■ Task to complete
When you reach the line containing "PET-OMAD-S (machine-learned potential)" in the records below, start copying exactly, and stop once you have copied the line containing "r²SCAN run on".

Saved data entries
Formula	Symmetry	Case	Functional	Result	experiment
monoclinic tetrabromomethane	C2/c	under an applied pressure of 2 GPa	rVV10	atomic volume 25.6 Å³/atom	CBr4 (C2/c) at ambient pressure: volume 31.88 Å³/atom (diffraction)
VCrP	P-31m	-	HSE06	computed band gap Eg 0.00 eV	-
YNi2B2	Fddd	-2% uniaxial strain along [001]	r2SCAN	a-axis lattice constant 5.875 Å; cell parameter along the b axis 9.112 Å; c-axis length 9.107 Å; calculated density 6.211 g cm⁻³; average nearest-neighbor distance ⟨dNN⟩ 2.099 Å; minimum first-shell distance around Y 2.784 Å	-
VCrB2	Amm2	(001) plane strained biaxially by +0.75%	r2SCAN	a-axis lattice constant 2.949 Å; cell parameter along the b axis 2.996 Å; c-axis length 7.868 Å; calculated density 5.950 g cm⁻³; average nearest-neighbor distance ⟨dNN⟩ 1.992 Å; minimum first-shell distance around Cr 2.199 Å	-
Sn3Zr2SSe9	P3m1	+3% uniaxial strain along [11-20]	HSE06+D3	mean strain normal to the load axis -0.713 %	-
CaO6I2	C2/c	-	PBEsol	frequency of the lowest Γ-point optical mode (negative values denote imaginary frequencies) 41.32 cm-1; ε∞ (isotropic average) 4.221; mean long-wavelength refractive index 2.054	CaO6I2 (lautarite, P21/c): refractive index 1.84 (at 589 nm)
orthorhombic GeS	Pnma	-	r2SCAN+rVV10	atomic volume 21.1 Å³/atom	volume 20.54 Å³/atom (diffraction)
Y4SeO2	R-3m	-0.5% biaxial strain in the (11-20) plane	PBEsol	mean density of states in a window of roughly ±0.2 eV centred on EF 0.548 states/eV per atom; energy relative to the unstrained structure 0.600 meV/atom; mean in-plane normal stress in the tension-positive convention -1.003 GPa	-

cubic NiP2 (Pa-3), temperature: 300, doping: 20
functional: a constant relaxation time in r2SCAN with spin-orbit coupling
Seebeck coefficient at 300 K and an electron concentration of 10²⁰ cm⁻³ in the constant relaxation time approximation: 36 uV/K
S (p-type, 10²⁰ cm⁻³, 300 K, constant τ): 100 uV/K

RbBi2F7 (Cmm2)
functional: PBE0
mean atomic volume: 19 Å³/atom

N1 O3 P1 Zr1 (Ima2)
functional: r2SCAN+D4
total magnetic moment per atom: 0.0 μB/atom

TmHg3 (P63/mmc)
functional: PBEsol, at 300 K with vibrations
atomic volume at 300 K with phonon contributions (PBEsol): 22.37 Å³/atom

{"formula": "amorphous WO₃ with 4.1 × 10¹⁴ OH/cm² (model of W native oxide)", "case": "reaction [C2H5O]* + MoO2Cl2 → Cl* + [C2H5O]MoO2Cl at a full inhibitor layer of ethanol (bound by EtOH + OH* → C2H5O* + H2O; 3.4 per nm²), supercell area 1.46 nm², p_gas = 10 Pa", "xc": "transition-state theory on optB88-vdW//r2SCAN+rVV10", "remark": "not checked against measurements; from a constrained structure, not a true saddle; one patch of a glass that a learned potential made; the products lie above the transition state; with estimated vibrations", "log10 of the net turnover frequency in s⁻¹ at 250 °C, neglecting competing reactions": -11.1, "log10 of the net turnover frequency in s⁻¹ at 400 °C, neglecting competing reactions": -8.6, "log10 of the net turnover frequency in s⁻¹ at 550 °C, neglecting competing reactions": -7.0}
{"formula": "diamond-cubic Ge", "sg": "Fd-3m", "case": "P on Ge's site, charge +1, no free-carrier scattering", "xc": "HSE06 (partly with r2SCAN force constants) + T-matrix and Boltzmann transport", "remark": "the same calculation in r2SCAN missed its lab check on dopants that give free carriers", "lattice thermal conductivity κL (300 K, 1e17 defects/cm³) [W m-1 K-1]": 66.5, "κph (T = 300 K, n_def = 1 × 10¹⁸ cm⁻³) [W m-1 K-1]": 66.4, "lattice heat conductivity for 1 × 10¹⁹ defects per cubic centimeter at 300 K [W m-1 K-1]": 65.4, "lattice thermal conductivity at 300 K for a defect concentration of 1 × 10²⁰ cm⁻³ [W m-1 K-1]": 58.3, "lattice thermal conductivity κL (300 K, 1e21 defects/cm³) [W m-1 K-1]": 37.9}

Calculated properties

DFT (r2SCAN) gives Sr3Au6Sn2Si [P-3m1, trigonal] a tin electric field gradient (Vzz) of -12.4 ×10²¹ V/m², an electric field gradient asymmetry η at the tin nucleus of 0.00, a silicon electric field gradient (Vzz) of 1.47 ×10²¹ V/m² and an electric field gradient asymmetry η at the silicon nucleus of 0.00. r2SCAN+U predicts that Ca3Ni2V3O12 [I-42d, tetragonal] has a nickel electric field gradient (Vzz) of 2.56 ×10²¹ V/m², an electric field gradient asymmetry η at the nickel nucleus of 0.25, a Ni quadrupolar coupling magnitude of 10.0 MHz and a highest pure quadrupole resonance frequency of nickel of 5.06 MHz. DFT (r2SCAN) predicts that Zr2V3Ru [R-3m, rhombohedral] has a zirconium electric field gradient (Vzz) of -0.38 ×10²¹ V/m², an electric field gradient asymmetry η at the zirconium nucleus of 0.31, a Zr quadrupolar coupling magnitude of 1.61 MHz, a highest pure quadrupole resonance frequency of zirconium of 0.475 MHz, a vanadium electric field gradient (Vzz) of -1.42 ×10²¹ V/m² and an electric field gradient asymmetry η at the vanadium nucleus of 0.08. r2SCAN+U predicts that LiCuPtO4 [Imma, orthorhombic] has a lithium electric field gradient (Vzz) of 0.04 ×10²¹ V/m², a copper electric field gradient (Vzz) of -14.1 ×10²¹ V/m², an electric field gradient asymmetry η at the copper nucleus of 0.16, a Cu quadrupolar coupling magnitude of 75.3 MHz and a highest pure quadrupole resonance frequency of copper of 37.8 MHz. r2SCAN+U gives Tl2AgCuF8 [P-1] a thallium electric field gradient (Vzz) of 8.13 ×10²¹ V/m², an electric field gradient asymmetry η at the thallium nucleus of 0.72, a silver electric field gradient (Vzz) of -5.98 ×10²¹ V/m², an electric field gradient asymmetry η at the silver nucleus of 0.92, a copper electric field gradient (Vzz) of -15.9 ×10²¹ V/m² and an electric field gradient asymmetry η at the copper nucleus of 0.22. DFT (r2SCAN) predicts that Zr3Cu9Al2 [Immm, orthorhombic] has an aluminum electric field gradient (Vzz) of -2.08 ×10²¹ V/m², an electric field gradient asymmetry η at the aluminum nucleus of 0.40, an Al quadrupolar coupling magnitude of 7.37 MHz and a highest pure quadrupole resonance frequency of aluminum of 2.15 MHz. r2SCAN+rVV10 gives Ag2MgSbS4 [I-4, tetragonal] a magnesium electric field gradient (Vzz) of -0.04 ×10²¹ V/m², an electric field gradient asymmetry η at the magnesium nucleus of 0.00, a Mg quadrupolar coupling magnitude of 0.208 MHz, a highest pure quadrupole resonance frequency of magnesium of 0.062 MHz, an antimony electric field gradient (Vzz) of -1.28 ×10²¹ V/m² and an electric field gradient asymmetry η at the antimony nucleus of 0.00. r2SCAN+rVV10 predicts that FrPt2Se3 [R-3m, rhombohedral] has a francium electric field gradient (Vzz) of -17.1 ×10²¹ V/m², an electric field gradient asymmetry η at the francium nucleus of 0.00, a selenium electric field gradient (Vzz) of -11.1 ×10²¹ V/m² and an electric field gradient asymmetry η at the selenium nucleus of 0.47. DFT (r2SCAN) gives CaRh4B [P6/mmm, hexagonal] a boron electric field gradient (Vzz) of -0.41 ×10²¹ V/m², an electric field gradient asymmetry η at the boron nucleus of 0.00, a B quadrupolar coupling magnitude of 0.401 MHz and a highest pure quadrupole resonance frequency of boron of 0.201 MHz. DFT (r2SCAN) predicts that RhGaSn3 [C2/m, monoclinic] has a rhodium electric field gradient (Vzz) of 0.91 ×10²¹ V/m², an electric field gradient asymmetry η at the rhodium nucleus of 0.70, a gallium electric field gradient (Vzz) of 11.1 ×10²¹ V/m², an electric field gradient asymmetry η at the gallium nucleus of 0.52, a Ga quadrupolar coupling magnitude of 46.0 MHz and a highest pure quadrupole resonance frequency of gallium of 24.0 MHz. DFT (r2SCAN) predicts that Sc2MgP2 [P4/mbm, tetragonal] has a scandium electric field gradient (Vzz) of 2.41 ×10²¹ V/m², an electric field gradient asymmetry η at the scandium nucleus of 0.93, a Sc quadrupolar coupling magnitude of 12.8 MHz, a highest pure quadrupole resonance frequency of scandium of 2.49 MHz, a magnesium electric field gradient (Vzz) of -0.81 ×10²¹ V/m² and an electric field gradient asymmetry η at the magnesium nucleus of 0.00. DFT (r2SCAN) predicts that CsPb(CO3)2 [C2/c, monoclinic] has a carbon electric field gradient (Vzz) of 2.78 ×10²¹ V/m² and an electric field gradient asymmetry η at the carbon nucleus of 0.20. r2SCAN+rVV10 predicts that C10H14Cl2N10O [P2/c, monoclinic] has an oxygen electric field gradient (Vzz) of -11.6 ×10²¹ V/m², an electric field gradient asymmetry η at the oxygen nucleus of 0.94, an O quadrupolar coupling magnitude of 7.17 MHz, a highest pure quadrupole resonance frequency of oxygen of 1.91 MHz, a chlorine electric field gradient (Vzz) of 3.83 ×10²¹ V/m² and an electric field gradient asymmetry η at the chlorine nucleus of 0.56. DFT (r2SCAN) gives CrFe2Pd6 [Fmmm] a chromium electric field gradient (Vzz) of -0.75 ×10²¹ V/m², an electric field gradient asymmetry η at the chromium nucleus of 0.07, a Cr quadrupolar coupling magnitude of 2.70 MHz, a highest pure quadrupole resonance frequency of chromium of 1.35 MHz, an iron electric field gradient (Vzz) of -0.59 ×10²¹ V/m² and an electric field gradient asymmetry η at the iron nucleus of 1. r2SCAN+U predicts that VF2 (vanadium difluoride) [P42/mnm, tetragonal] has a vanadium electric field gradient (Vzz) of 1.17 ×10²¹ V/m², an electric field gradient asymmetry η at the vanadium nucleus of 0.84, a V quadrupolar coupling magnitude of 1.47 MHz, a highest pure quadrupole resonance frequency of vanadium of 0.292 MHz, a fluorine electric field gradient (Vzz) of -6.67 ×10²¹ V/m² and an electric field gradient asymmetry η at the fluorine nucleus of 0.34. DFT (r2SCAN) gives ScAu6Zn5 [Cmmm, orthorhombic] a scandium electric field gradient (Vzz) of -0.57 ×10²¹ V/m², an electric field gradient asymmetry η at the scandium nucleus of 0.33, a Sc quadrupolar coupling magnitude of 3.05 MHz and a highest pure quadrupole resonance frequency of scandium of 0.646 MHz. r2SCAN+rVV10 predicts that NaAuGeTe3 [P21/m, monoclinic] has a sodium electric field gradient (Vzz) of -0.57 ×10²¹ V/m², an electric field gradient asymmetry η at the sodium nucleus of 0.15, a Na quadrupolar coupling magnitude of 1.44 MHz, a highest pure quadrupole resonance frequency of sodium of 0.724 MHz, a germanium electric field gradient (Vzz) of -4.82 ×10²¹ V/m² and an electric field gradient asymmetry η at the germanium nucleus of 0.58. DFT (r2SCAN) predicts that Na3AmF8 [I4/mmm, tetragonal] has a fluorine electric field gradient (Vzz) of 8.90 ×10²¹ V/m² and an electric field gradient asymmetry η at the fluorine nucleus of 0.02. r2SCAN+rVV10 gives CaLaSb4 [Cmmm, orthorhombic] a calcium electric field gradient (Vzz) of -1.61 ×10²¹ V/m², an electric field gradient asymmetry η at the calcium nucleus of 0.09, a Ca quadrupolar coupling magnitude of 1.58 MHz, a highest pure quadrupole resonance frequency of calcium of 0.339 MHz, a lanthanum electric field gradient (Vzz) of -7.56 ×10²¹ V/m² and an electric field gradient asymmetry η at the lanthanum nucleus of 0.01. DFT (r2SCAN) predicts that ScMn4As2 [P42/mnm, tetragonal] has a scandium electric field gradient (Vzz) of 1.38 ×10²¹ V/m², an electric field gradient asymmetry η at the scandium nucleus of 0.44, a Sc quadrupolar coupling magnitude of 7.35 MHz, a highest pure quadrupole resonance frequency of scandium of 1.54 MHz, a manganese electric field gradient (Vzz) of -4.85 ×10²¹ V/m² and an electric field gradient asymmetry η at the manganese nucleus of 0.13. DFT (r2SCAN) predicts that Sc3Mg3In2 [Pmmm, orthorhombic] has an indium electric field gradient (Vzz) of 5.60 ×10²¹ V/m², an electric field gradient asymmetry η at the indium nucleus of 0.17, an In quadrupolar coupling magnitude of 104 MHz and a highest pure quadrupole resonance frequency of indium of 17.4 MHz. DFT (r2SCAN) predicts that K3AuO2 [P42/mnm] has an oxygen electric field gradient (Vzz) of 9.14 ×10²¹ V/m², an electric field gradient asymmetry η at the oxygen nucleus of 0.07, an O quadrupolar coupling magnitude of 5.66 MHz and a highest pure quadrupole resonance frequency of oxygen of 1.70 MHz. DFT (r2SCAN) predicts that VFeNi6 [P4/mmm] has a vanadium electric field gradient (Vzz) of 0.73 ×10²¹ V/m², an electric field gradient asymmetry η at the vanadium nucleus of 0.00, a V quadrupolar coupling magnitude of 0.916 MHz, a highest pure quadrupole resonance frequency of vanadium of 0.196 MHz, an iron electric field gradient (Vzz) of 0.20 ×10²¹ V/m² and an electric field gradient asymmetry η at the iron nucleus of 0.00. DFT (r2SCAN) predicts that HfTiPd [P4/mmm, tetragonal] has a hafnium electric field gradient (Vzz) of 4.08 ×10²¹ V/m², an electric field gradient asymmetry η at the hafnium nucleus of 0.00, a Hf quadrupolar coupling magnitude of 332 MHz, a highest pure quadrupole resonance frequency of hafnium of 71.2 MHz, a titanium electric field gradient (Vzz) of 1.39 ×10²¹ V/m² and an electric field gradient asymmetry η at the titanium nucleus of 0.00.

Calculated properties

PET-OMat-S (machine-learned potential) run on KS (P-62m, no. 189) finished: enthalpy of formation = -1.0 eV per atom [lab value: formation enthalpy = -432 kJ/mol for K2S2 (powder, 298.15 K, National Bureau of Standards selected value from evaluated thermochemical measurements)]
LAK run on cubic CaZrO3 (Pm-3m) finished: enthalpy of formation = -3.5 eV per atom [lab value: CaZrO3 (Pnma): formation enthalpy = -1776 kJ/mol (powder, 298.15 K, hydrofluoric acid solution calorimetry)]
SCAN run on RuGe (F-43m, no. 216) finished: computed lowest direct band-gap energy E_dir = 0.285 eV [lab value: RuGe (B20 cubic, P213): band gap = 0.15 eV (ceramic, electrical resistivity)]
LDA run on CuBiSeO (P4/nmm, no. 129), -3% biaxial strain parallel to (110), zero out-of-plane strain finished: electron effective mass m* = 0.19 m0
EAM (force field) run on Ru, under +3.38% shear between [0001] and [1-100] (remark: without LO-TO splitting) finished: highest optical phonon frequency at Γ = 316 1/cm
PET-OMAD-S (machine-learned potential) run on Sn2InAu (P4mm, no. 99), +1.5% isotropic strain within the (001) plane finished: average volume per atom = 23 Å³ per atom
PBEsol run on anosovite-type Ta3N5 finished: mh* (harmonic average over directions) = 0.522 m0
r²SCAN run on Hf3N2O3 (Cmcm), +2.25% uniaxial strain along [001] (remark: doubtful) finished: strain energy per atom = 5.739 meV/atom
HSE06 predicts that Rb2HgGeTe4 [I-42m] has a calculated least direct gap of 1.33 eV. HSE06 predicts that HoZnAsO [P4/nmm] (remark: 4f levels left out) has a calculated least direct gap of 1.77 eV. HSE06 gives stannite Cu2HgGeTe4 [I-42m] a calculated least direct gap of 0.37 eV and a calculated band gap with spin-orbit coupling of 0.12 eV. HSE06 predicts that BaZnPF [P4/nmm] has a calculated least direct gap of 1.22 eV. When Ga2S3 (Cc) is measured, the band gap is 3.05 eV (monoclinic, single crystal, 300 K, thermoreflectance). HSE06 predicts that monoclinic Ga<sub>2</sub>S<sub>3</sub> [Cc] has a calculated least direct gap of 2.96 eV. HSE06 gives Lu2MgO4 [Cmcm] a calculated least direct gap of 5.25 eV. HSE06 predicts that SrGa<sub>2</sub>As<sub>2</sub>O<sub>7</sub> [R32] has a calculated least direct gap of 5.53 eV, a calculated band gap with spin-orbit coupling of 5.39 eV, a density of 4.15 g/cm³ and an energy above competing phases of -5 meV/atom. HSE06 gives cubic RbClO<sub>4</sub> [F-43m] a calculated least direct gap of 7.23 eV and a calculated band gap with spin-orbit coupling of 7.23 eV. Experimentally, SiC (F-43m) has a smallest direct gap of 5.8 eV (3C, X5v-X1c critical point transition, assigned with band calculation, reflectivity). HSE06 gives zincblende SiC a calculated least direct gap of 5.72 eV. In experiments on In2Ge2O7 (C2/m), the band gap is 4.43 eV. r2SCANh gives cubic In<sub>2</sub>Ge<sub>2</sub>O<sub>7</sub> a calculated least direct gap of 3.07 eV, a calculated band gap with spin-orbit coupling of 3.03 eV, a density of 7.08 g/cm³ and an energy above competing phases of -6 meV/atom. HSE06 predicts that K2ZnGeTe4 [I-42m] has a calculated least direct gap of 1.36 eV. When MgBr2 (P-3m1) is measured, the band gap is 8.2 eV. r2SCAN+U gives MgBr2 [P-3m1] a calculated least direct gap of 5.27 eV and a calculated band gap with spin-orbit coupling of 5.12 eV.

■ Response to this exercise
PET-OMAD-S (machine-learned potential) run on Sn2InAu (P4mm, no. 99), +1.5% isotropic strain within the (001) plane finished: average volume per atom = 23 Å³ per atom
PBEsol run on anosovite-type Ta3N5 finished: mh* (harmonic average over directions) = 0.522 m0
r²SCAN run on Hf3N2O3 (Cmcm), +2.25% uniaxial strain along [001] (remark: doubtful) finished: strain energy per atom = 5.739 meV/atom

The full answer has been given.